Storing Events in Lakes vs. Warehouses
Data lakes and warehouses are two of the most common types of event destinations used to store event data. Their strengths and weaknesses for event analysis generally align with the above, but once you decide to get serious about collecting consumer data, here is what you should know about sending event data to these tools:
- Scripts and queries run on data housed in data lakes is costly. The data is cheap and easy to access, but pulling insights out of that data can break the bank if you run too much analysis.
- Events and their related fields will almost always be loaded into a data lake. The only way that an event will not be saved into a data lake is if it is missing some key piece of data, such as a missing write key that tells our system where to send the event.
- Raw data in a data lake means much more flexibility. If data is loaded directly into a destination or warehouse, that event is transformed to meet the specific spec required by the destination. This means that you no longer have access to the data in its raw form.
- Using a data lake with MetaRouter unlocks data replay capabilities. If an event is stored in S3 in a raw format, we can run that data through any server-side destination.
- Data lakes typically require more setup to query. AWS Athena, for example, requires you to use AWS Glue to create a schema from which you can query data stored in S3. You may also need to transform your data before you're able to query. Additionally, you have to concern yourself with how you partition data, as well as the data format. AVRO and Parquet, for example, are more efficient to query than JSON and improve query performance, thus saving on cost.
- The general go-to for event analysis. Once a schema is populated with data, it is very easy to search for data within the schema.
- It is likewise easy to run queries on this data and pull insights out of. Your typical data analyst should be able to find value easily from data stored in a warehouse.
- Data loaded into a warehouse must conform to a defined schema. If data is not in the format that is expected, the event will be dropped unless the service used to load data can accommodate malformed data. Even if malformed data finds its way into your warehouse, you'll still have to perform manual cleanup of the data if you want to run your queries accurately.
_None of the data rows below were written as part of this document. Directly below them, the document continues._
DFT results

Ba6SbTe2I3 (space group C2/m)
functional: r2SCAN+rVV10
electronic density of states N(EF) with SO coupling: 0.38 per eV per atom

tetragonal PaI4Cl (space group I4/m)
functional: r2SCAN+rVV10
mh (∥ ab): 4.0 m_0
c-axis hole mass mh,c: 3.3 m_0

Hf3FeRu4 (space group P4/mmm)
functional: r2SCAN
minimum iron–ruthenium bond distance d_min: 2.67 angstrom
minimum hafnium–ruthenium bond distance d_min: 2.75 angstrom

trigonal ZnPtAsO6 (space group P-31c)
functional: r2SCAN
elastic stiffness constant C11: 342 GPa
elastic stiffness constant C12: 166 GPa
elastic stiffness constant C13: 93.6 GPa
elastic stiffness constant C33: 179 GPa
elastic stiffness constant C44: 49.6 GPa
elastic stiffness constant C15: -18.3 GPa

orthorhombic Zr2CuAu (space group Pmma)
functional: r2SCAN
volume-normalised absorption cross-section of a small spherical particle in water over 400–700 nm: 11 μm²/μm³
volume-normalised absorption cross-section of a small spherical particle in water over 700–1350 nm: 4.7 μm²/μm³

orthorhombic MnCuP (space group Pnma)
functional: r2SCAN
Mn 3d electron count per atom (filled states): 5.6
centre of gravity of the occupied Mn 3d states with respect to the Fermi energy: -3.54 eV
Cu 3d electron count per atom (filled states): 9.7
centre of gravity of the occupied Cu 3d states with respect to the Fermi energy: -4.10 eV
P 3p electron count per atom (filled states): 4.4
centre of gravity of the occupied P 3p states with respect to the Fermi energy: -4.86 eV

rhombohedral CaIn12Sn6 (space group R-3)
functional: r2SCAN
ΔEf: -0.01 eV atom⁻¹

trigonal KScGeBr6 (space group P-31c)
functional: r2SCAN+rVV10
conduction-band effective mass parallel to the ab plane: 32 m_0

cubic NiMn2Te4 (space group Fd-3m)
functional: r2SCAN
mean Bader atomic volume of nickel: 16.2 Å^3
mean Bader atomic volume of manganese: 12.8 Å^3
mean Bader atomic volume of tellurium: 33.4 Å^3

LiBa4U3O12 (space group Im-3m)
functional: HSE06
max abs(m) in U atomic spheres: 0.83 Bohr magnetons

Ba2ZnBi2 (space group Ibam)
functional: r2SCAN+rVV10
electron density-of-states effective mass: 0.89 m_0
effective density of states in the conduction band at 300 K: 2.1e+19 cm^-3
energy separation between the two lowest conduction bands: 0.23 eV
effective mass (holes): 0.49 m_0
DOS effective mass m*_DOS (holes): 0.83 m_0
effective valence band density of states (300 K): 1.9e+19 cm^-3

orthorhombic Zn2NI (space group Pnma)
functional: r2SCAN
Zn 3d electron count per atom (filled states): 9.9
occupied Zn 3d band center relative to the valence band maximum: -5.86 eV
N 2p electron count per atom (filled states): 4.8
occupied N 2p band center relative to the valence band maximum: -2.73 eV
I 5p electron count per atom (filled states): 5.7
occupied I 5p band center relative to the valence band maximum: -1.62 eV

Simulation summary

When a sheet of Cr2BrCl5 is calculated with DFT (PBE), the maximum site-projected spin moment is 2.702 Bohr magnetons.
When tetragonal Cr₂ZnO₄ [I4₁/amd] is calculated with DFT (PBE), the maximum site-projected spin moment is 2.744 Bohr magnetons.
When cubic CrKRbCsF₆ [F4̄3m] is calculated with PBEsol+U, the maximum site-projected spin moment is 2.468 Bohr magnetons, the Voigt–Reuss–Hill shear modulus is 9.52 GPa, the Young's modulus E in the Hill approximation is 26.53 GPa, the maximum phonon frequency at Γ (simulation cell) is 535.6 1/cm, the ν_H is 0.393 and the polycrystalline longitudinal elastic wave velocity v_l is 3.657 km/s.
When a two-dimensional crystal of rhombohedral NiClBr [R3m] (2 layers) is calculated with hybrid DFT (HSE06), the maximum site-projected spin moment is 1.569 Bohr magnetons.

Computed values

| formula | space group | case | functional | remark | intrinsic resistivity at 300 K [micro-ohm cm] | measured |
|---|---|---|---|---|---|---|
| Ca<sub>2</sub>GaSn | Amm2, #38 | - | DFT-r2SCAN | - | 38 | - |
| ordered Ba<sub>2</sub>As<sub>0.5</sub>P<sub>0.5</sub> | P4/mmm, #123 | - | DFT-r2SCAN | - | 61 | - |
| NiZnGe | P4/nmm | - | DFT-PBEsol | - | 14 | - |
| Rh | P6<sub>3</sub>/mmc, #194 | -1% biaxial strain in the (0001) plane | DFT-PBEsol | - | 7 | unstrained Rh (fcc, Fm-3m): resistivity 4.3 μΩ cm (273 K) |
| ZrNbCu2Si4 | P4mm | - | DFT-PBEsol | - | 21 | - |
| W<sub>2</sub>RhCu | I4/mmm, #139 | - | DFT-PBEsol | - | 51 | - |
| La2Sc2Sn2N | I4/mmm | - | DFT-r2SCAN | doubtful | 139 | - |
| NbMo | Imma, #74 | - | DFT-r2SCAN | - | 6 | - |
| SrGe<sub>3</sub>Si | I4mm, #107 | - | DFT-r2SCAN | - | 20 | - |
| Sc<sub>3</sub>AlO | P6<sub>3</sub>/mmc, #194 | - | DFT-PBEsol | - | 90 | - |
| YHfPt<sub>4</sub>Si<sub>2</sub> | P-6m2, #187 | - | DFT-r2SCAN | - | 13 | - |
| CoPtSi<sub>4</sub> | P4/mmm, #123 | at 9 GPa | DFT-PBEsol | - | 13 | - |
| ZrTiGe2Si2 | C2 | - | DFT-r2SCAN | - | 15 | - |
| ScZr2N | Cmmm | - | DFT-PBEsol | - | 22 | - |
| LaIr | Cmcm, #63 | - | DFT-PBEsol | - | 32 | - |
| NbRh<sub>2</sub>Pt | P4/mmm, #123 | - | DFT-r2SCAN | - | 18 | - |
| Hf<sub>3</sub>NbCN<sub>3</sub> | P3m1, #156 | on the lattice of Hf3ZrCN3 | DFT-PBEsol | - | 56 | - |
| Nb4AlSiC2 | P-6m2 | - | DFT-PBEsol | - | 15 | - |
| WCu | P4/mmm | - | DFT-PBEsol | - | 12 | - |
| Ni2AuAl | P4/mmm | - | DFT-r2SCAN | - | 22 | - |
| BaAuSn | P63/mmc | - | DFT-PBEsol | - | 100 | - |
| HfNbCGa | P6<sub>3</sub>mc, #186 | on the lattice of HfNbCSn | DFT-PBEsol | - | 31 | - |
| Zr4CN3 | I4/mmm | - | DFT-r2SCAN | - | 15 | - |
| PdAu | R-3m, #166 | - | DFT-r2SCAN | - | 4 | PdAu (alloy, Fm-3m): resistivity 23.53 μΩ cm (293 K, recommended value from a critical evaluation of measurements) |
| Mg<sub>3</sub>Y<sub>3</sub>CuSi<sub>2</sub> | P-62m, #189 | - | DFT-r2SCAN | doubtful | 66 | - |
| LaTaGe | P4/nmm, #129 | on the lattice of LaZrGe | DFT-PBEsol | - | 63 | - |
| MgTi<sub>2</sub>C | R3m, #160 | - | DFT-PBEsol | - | 24 | - |
| ordered Ga<sub>0.25</sub>Al<sub>0.75</sub> | Cmmm, #65 | - | DFT-r2SCAN | - | 4 | - |
| ordered Hf<sub>0.5</sub>Ti<sub>0.5</sub>Al | P4/mmm, #123 | - | DFT-PBEsol | - | 23 | - |
| SrPd<sub>7</sub> | Fm-3m, #225 | on the lattice of CaPd7 | DFT-PBEsol | - | 17 | - |
| Nb2N | Pnnm | - | DFT-PBEsol | - | 18 | Nb2N (β, hexagonal close-packed, P63/mmc): resistivity 142 μΩ cm |
| Ti2GaN | R3m | on the lattice of Ti2AlN | DFT-PBEsol | - | 23 | - |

Formula  Symmetry  Functional  ΔEf [eV atom⁻¹]
orthorhombic Tc3ReZr2  Cmcm  r2SCAN  -0.4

Simulation summary

Calculations on a freestanding 2.28 nm thick membrane with (110) surface orientation, made of Cu (No. 225) (18 atomic layers, 300 K, current along [1-10], by projection on atomic spheres) with DFT (r2SCAN) yield a proportion of the total ballistic conductance G_bal in atomic plane 7, counting from the top of 5.6 %, a proportion of the total ballistic conductance G_bal in atomic plane 8, counting from the top of 5.5 % and a proportion of the total ballistic conductance G_bal in atomic plane 9, counting from the top of 5.6 %. With DFT (PBEsol), we obtain for a free-standing 1.2 nm thick (110) film of CoAl (Pm-3m) (6 atomic layers, with 8.9 H atoms/nm² adsorbed in an ordered layer on the top face, 300 K, current along [001], by projection on atomic spheres) a G_layer/G_total (ballistic, layer 6 from the top, Al/Co) of 33.6 %.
DFT-r2SCAN run on UIr3 (Pm-3m), (111) surface, 4.6 Å film finished: work function φ = 3.95 eV
GAM run on AlNi6Te2 (Cm), neutral vacant tellurium site (Va_Te) (8-fold site), 36-site supercell finished: D(E) averaged from about 0.4 eV below to about 0.4 eV above EF = 0.909 states/eV per atom
r2SCAN+D3(BJ) run on Se8SnTi2Zr (C2/m), 2D sheet, 1-layer-thick film finished: mean NN distance = 2.596 Å, z_max − z_min of the atomic positions = 3.144 Å, unit-cell edge length a = 7.368 Å, lattice constant b = 12.85 Å
DFT-PBEsol run on Mn2SiW (Fm-3m) (remark: without LO-TO splitting) finished: highest phonon wavenumber at q = 0 (without LO–TO splitting) = 342 cm-1
DFT-r2SCAN run on Na2ScAgF6 (R3), neutral Ag-on-Na antisite (site 1 of 2), 30-atom cell, from the pure elements finished: E_f = 3.90 eV
DFT-r2SCAN run on Ru2V3 (P4/mmm) finished: cell volume per atom = 13.3 Å^3/atom
DFT (LDA) run on MoSe6VW (Cm), 2D sheet, 2 monolayers (remark: doubtful) finished: work function φ = 5.68 eV
DFT-PBEsol run on Cd4HgS3Te2 (Cm), arsenic-on-tellurium substitution (As_Te) (next to 2 Cd and 2 Hg), site fraction 1/6 (remark: doubtful) finished: ΔE_sub = 0.97 eV
DFT-r2SCAN run on BaSrAl4S4Se4 (C222) (remark: doubtful) finished: electron effective mass = 0.69 mₑ
GW (G₀W₀@HSE06) run on Br4HgPbTl2 (C2/m) finished: calculated electronic band gap = 3.15 eV
optB86b-vdW+U+SOC run on dysprosium dihydride (Fm-3m) finished: D(E) averaged from about 0.2 eV below to about 0.2 eV above EF = 0.233 states/eV per atom, largest single-site spin moment (m_max) = 4.903 Bohr magnetons, largest single-atom μ_orb (magnitude) = 2.983 Bohr magnetons
DFT-r2SCAN run on molybdenum phosphide, (110) slab, ~8 Å thick finished: D(E) averaged from about 0.2 eV below to about 0.2 eV above EF = 0.743 states/eV per atom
Simulation summary

Compound & Case & Method & Remark & Stable charge with the Fermi level at the VBM of 4H-SiC [e] & Stable charge with the Fermi level at the CBM of 4H-SiC [e] \\
\hline
interstitial H near the interface of nitrided SiO2 on 4H-SiC(11-20) & 5.3 Å into the 4H-SiC from interface 2, bonded to 1 C + 1 Si at charge +1, bonded to 4 Si at charge -1 & TASK & one site in one model; shallow levels aren't counted; its depth differs with its charge & 1 & -1 \\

Simulation summary

- non-crystalline InGaZnO₄, Zn atom (bonded to 4 O; 2.99 Å from the defect) at an O vacancy (charge +2; the missing O was bonded to 1 In and 2 Ga; nearest metals In at 2.1 Å, Ga at 2.6 Å, Ga at 2.7 Å, Ga at 2.8 Å and Zn at 3.0 Å): r²SCAN (remark: not checked against measurements; a learned potential made the glass; includes a lasting rearrangement of the glass; without the cell's charged background, about 0.2 eV higher per unit of positive charge; with the core hole its sign may differ) initial-state Zn 1s binding-energy shift (relative to its element's mean in the defect-free film) 0.29 eV, initial-state Zn 1s binding-energy shift (relative to the same atom without the defect) 0.41 eV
First-principles data

In3NPAs (space group #8), uniaxial strain ∥ [001]: -0.8% / DFT (PBE) / strain energy 0.249 meV/atom / σ (uniaxial, tension positive) -0.403 GPa
NiCu5 (space group #12), (001)-plane biaxial strain: -2% / PET-OMAD-S (machine-learned potential) / strain energy 9.403 meV/atom / average of the two in-plane principal stresses (tension taken as positive) -7.199 GPa
ordered Sn0.5Ge0.5 (space group #186), uniaxial strain ∥ [11-20]: -1.6% / PET-OMat-S (machine-learned potential) / strain energy 1.806 meV/atom / σ (uniaxial, tension positive) -1.184 GPa
Ag3Cu2In (space group #187), (0001)-plane biaxial strain: -1.5% / PET-OMat-S (machine-learned potential) / strain energy 3.308 meV/atom / average of the two in-plane principal stresses (tension taken as positive) -1.993 GPa
ordered Ge0.5Si0.5O2 (space group #14), uniaxial strain ∥ [100]: -0.5% / DFT (PBE) / strain energy 0.216 meV/atom / σ (uniaxial, tension positive) -1.579 GPa
ordered Sn0.2Ge0.2Si0.6 (space group #160), (0001)-plane biaxial strain: -1% / GFN1-xTB (tight binding) / strain energy 2.064 meV/atom / average of the two in-plane principal stresses (tension taken as positive) -1.163 GPa
LaPd2 (space group P6/mmm), -1% biaxial strain in the (0001) plane / DFT (PBEsol) (remark: doubtful) / strain energy 2.558 meV/atom
InBr (space group #63), uniaxial strain ∥ [100]: +2% / DFT-LDA / strain energy 0.494 meV/atom / σ (uniaxial, tension positive) 0.338 GPa
IrPt2NiSi4 (space group Pm), -4.5% biaxial strain in the (001) plane / PET-OMat-S (machine-learned potential) / strain energy 61.67 meV/atom / average of the two in-plane principal stresses (tension taken as positive) -15.77 GPa
SrCaTiSnO6 (space group #82), -1.5% (100) biaxial strain, out-of-plane dimension fixed / PET-OMat-S (machine-learned potential) / strain energy 7.086 meV/atom / average of the two in-plane principal stresses (tension taken as positive) -6.220 GPa
Li2TaNbO6 (space group R3), +3% biaxial strain in the (0001) plane / PET-OMAD-S (machine-learned potential) / strain energy 18.77 meV/atom / average of the two in-plane principal stresses (tension taken as positive) 8.665 GPa
SrSi6N8 (space group #44), -4.5% axial strain along [001] at fixed cross-section / DFT (PBEsol) / strain energy 27.10 meV/atom / σ (uniaxial, tension positive) -16.35 GPa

Calculated properties

Compound, Case, Method, Remark, Result
interface formed by two C54-structured TiSi₂ (001) surfaces separated by a layer of oxygen (6.8 atoms/nm²), "close-packed rows parallel across the stack, lowermost layer listed first, axes a, b, c in order of increasing length", DFT-r2SCAN, an idealized interface; a lower structure may exist, mean Bader charge of the interlayer's O atoms -1.58 e; shortest O-Si distance 1.67 Å; shortest O-Ti distance 1.99 Å
the C11b WSi2(110) / 15.5 O atoms per nm² / C11b WSi2(110) junction, "listed from the bottom up, close-packed rows parallel", DFT-r2SCAN, an idealized interface; a lower structure may exist, mean Bader charge of the interlayer's O atoms -1.65 e; shortest O-Si distance 1.62 Å; shortest O-W distance 1.97 Å
bcc Mo(110) / 44.3 O atoms per nm² / bcc W(110) junction, "bottom layer first, strain at most 0.3%, close-packed rows parallel", DFT-r2SCAN, an idealized interface; a lower structure may exist, mean Bader charge of the interlayer's O atoms -1.13 e; shortest O-Mo distance 1.82 Å; shortest O-W distance 2.00 Å
bcc W(110)/O (15.8 atoms/nm²)/bcc W(110) interface, "bottom-to-top order, close-packed directions parallel", DFT-r2SCAN, an idealized interface, mean Bader charge of the interlayer's O atoms -1.20 e; shortest O-W distance 1.99 Å
interlayer of oxygen (3.2 atoms/nm²) sandwiched between Si-terminated (111) surfaces of fluorite-structure NiSi₂, "bottom layer first, close-packed rows kept parallel, leads in twinned orientation", DFT-r2SCAN, an idealized interface, mean Bader charge of the interlayer's O atoms -1.71 e; shortest O-Si distance 1.62 Å; shortest O-Ni distance 3.22 Å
{"formula": "BSe", "sg": "R-3m", "case": "on the lattice of BS", "xc": "LDA", "remark": "doubtful: a control may not isolate what it is meant to, or may not be quite as described", "computed E_g^dir [eV]": 3.295}
{"formula": "bismuth sulfobromide", "sg": "P2₁/m, #11", "case": "(100)-plane biaxial strain: +0.8%", "xc": "evGW@r²SCAN", "computed VBM–CBM gap [eV]": 2.64, "measured": "unstrained BiSBr (SbSI type, Pnma): band gap 1.88 eV"}
{"formula": "La₂ZrN₃", "sg": "P3̄m1, #164", "xc": "HSE06", "lowest zone-center optical phonon frequency (negative if imaginary) [cm⁻¹]": 91.03}
{"formula": "InGeCrF₆", "sg": "P3, #143", "case": "+1.5% [112̄0] uniaxial strain", "xc": "r²SCAN+rVV10", "remark": "doubtful", "volume per atom [Å^3/atom]": 15.8}
{"formula": "In4AlSb3P2", "sg": "Cm", "case": "+1% biaxial strain in the (001) plane", "xc": "GGA-PBEsol", "remark": "without LO-TO splitting", "highest optical phonon frequency at Γ [cm⁻¹]": 397}
{"formula": "YAg2In", "sg": "Fm-3m", "xc": "OFR2", "heat of formation [eV atom⁻¹]": -0.40}
{"formula": "TiMo₅Pt₂", "sg": "P4̄m2, #115", "xc": "PET-OMat-S (machine-learned potential)", "bulk modulus B [GPa]": 233}
{"formula": "Mo2SSe3", "sg": "P-3m1", "xc": "HISS+SOC", "computed VBM–CBM gap [eV]": 0.00}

- MetaRouter streams data into BigQuery, while we use a more typical batch loading style for Redshift. This might change soon. The key is that batch loading can be less expensive for users but introduces another step in the data load process. This step introduces longer wait times to see data (typically at an hour or day cadence for batch jobs), which also introduces the possibility of data loss due to inconsistent data. Streaming data is generally easier to manage and troubleshoot, but also introduces increased cost for some partners.
Data lake or data warehouse?
It’s never quite that simple, is it? Often, our clients choose both. This allows for easy data analysis when necessary, but also unlocks the flexibility and data replay capability that we mentioned earlier.
However, if you must choose one or the other, look to the above pros and cons to decide exactly what the needs are for you and your organization.
And, as a word of caution, the current solutions that are available can differ by quite a bit in terms of functionality and cost. Do your homework, understand what the major players in the space have to offer and their price points, and you'll be well on your way towards realizing the benefits of Big Data insights!
As a follow-up to this article, we'll analyze a few of the solutions out there that we have experience with, share thoughts on choosing the right cloud, and offer our recommendations on which tools are best to accomplish the complex data science needs of 2020 and beyond.